# SIMPLE INTEREST FORMULAS-QUESTIONS SOLUTIONS WITH EXAMPLES-FULL SET OF ALL FORMULAS

Simple interest questions are very important questions and asked in all types of exams whether it is competitive exams or entrance exams or qualifying exams. From lower class to higher degree classes, simple interest problems are more important for every person to know. However, not every person is familiar with all formulas of simple interest. So I decided to put on all types of shortcut formulas of simple interest.
Before remembering shortcut formulas, let me explain some basic terms of simple interest.
·         What is interest?
If a person borrows some money from a lender, he/she pays a certain amount extra for the use of that money. That money is called interest.

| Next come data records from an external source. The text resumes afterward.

| formula | space group | case | method | remark | result |
|---|---|---|---|---|---|
| Ir₂SOCl₂ | Pm | - | HSE06+D3 | doubtful: the cell and its end members may not have kept one structure | energy of mixing from IrSCl and IrOCl in the P3m1 structure 6.168 meV/atom |
| IrNi | P4/mmm | - | DFT (LDA) | - | density of states within about 0.2 eV of the Fermi level 1.178 states/eV per atom; mean Fermi velocity 3.735 10⁵ m/s |
| KNaN₂Cl | C2/m | - | PET-MAD-S 1.6 (machine-learned potential) | - | volume 19.9 Å³ per atom |
| Ti₂TaW₅ | C2/m | - | DFT-PBEsol | - | density 15.71 g/cm³; mean distance to the nearest neighbour 2.714 Å; lattice constant a 5.480 Å; lattice constant b 8.945 Å; lattice constant c 5.483 Å; β of the conventional cell 109.8 ° |
| SrOF | C2/m | on the lattice of CaOF | DFT-r2SCAN | - | lowest optical phonon at the zone centre (negative if imaginary) 30.95 cm⁻¹; mean electronic relative permittivity 2.678; long-wavelength refractive index (mean over directions) 1.636 |
| PbNbP₂O₈ | C2/m | - | DFT-r2SCAN | - | formation energy -2.35 eV per atom |
| Hf₂WNi | P4/mmm | - | HSEsol | - | volume 16.8 Å³ per atom |
| W₅Mo₄ | I4/mmm | under 5 GPa | DFT-HSE06 | - | volume 15.4 Å³ per atom |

It is of two types:

1.       Simple interest
2.       Compound interest
·         Principal: Principal is the amount of loan borrowed.
·         Amount: it is the sum of Principal and Interest.
Compound interest- all formulas-are soon to come in the next post
So here is a full set of all shortcut formulas of simple interest:

First understand these shortcut terms
A= amount
P= Principal
SI= Simple Interest
R= rate
T= time
Formulas:
·         A= P+ SI

·         SI= (P*R*T)/100

·         P=100*SI/RT

·         R= 100*SI/PT

·         T= 100*SI/PR

·         A= P{1+(RT/100)}

·         When time is given in months(M), convert it into year by dividing it with 12
SI= PRM/1200

·         When time is given in days(D),  convert it into year by dividing it with 365
SI= PRD/36500

·         A sum of money becomes n times in t years at simple interest, then rate of interest will be
R= 100(n-1)/T    %

·         A sum of money becomes n times at R% per annum at simple interest, then
Time= 100(n-1)/R             years

·         If any sum is n times of simple interest, then
T= 100n/R            years
R= 100n/T            %

·         A person invests a certain amount of money at some rate of simple interest. If he had invested it at R% higher, then that person would have earned x (money- rupees or any currency of world) more. The sum that person invested  = 100x/nR

·         If at some rate of simple interest, any sum becomes n1 times in T1 years, then the sum becomes n2 times in
T2= T1(n2-1)/(n1-1)        years

·         If at the rate of R1 % of simple interest, any sum becomes n1 times in a certain amount of time, then then in the same time, the sum becomes n2 times if
R2= R1(n2-1)/(n1-1)        years

·         A person (A) lends x money to B for T1 years and y money to C for T2 years. The person Q money all together as interest, then the rate of interest was
= 100Q/(P1T1+P2T2)

Example: 1
A sum of money gets doubled at 12% per annum. Then find the time?
solution:
time= 100(n-1)/R
=100(2-1)/12
=100/12
= 25/3 years

Example:2
a person borrows  x \$ say \$ 5000 for t years say 2 years at r1% say 4% per annum on simple interest. He uses his smartness and lends it to another person at bigger rate r2 % say 6.25% per annum for the same time. then his total gain in this transaction will be

={PT(r2-r1)}/100
= {5000*2(6.25-4)}/100
= 100*2.25
=  \$ 225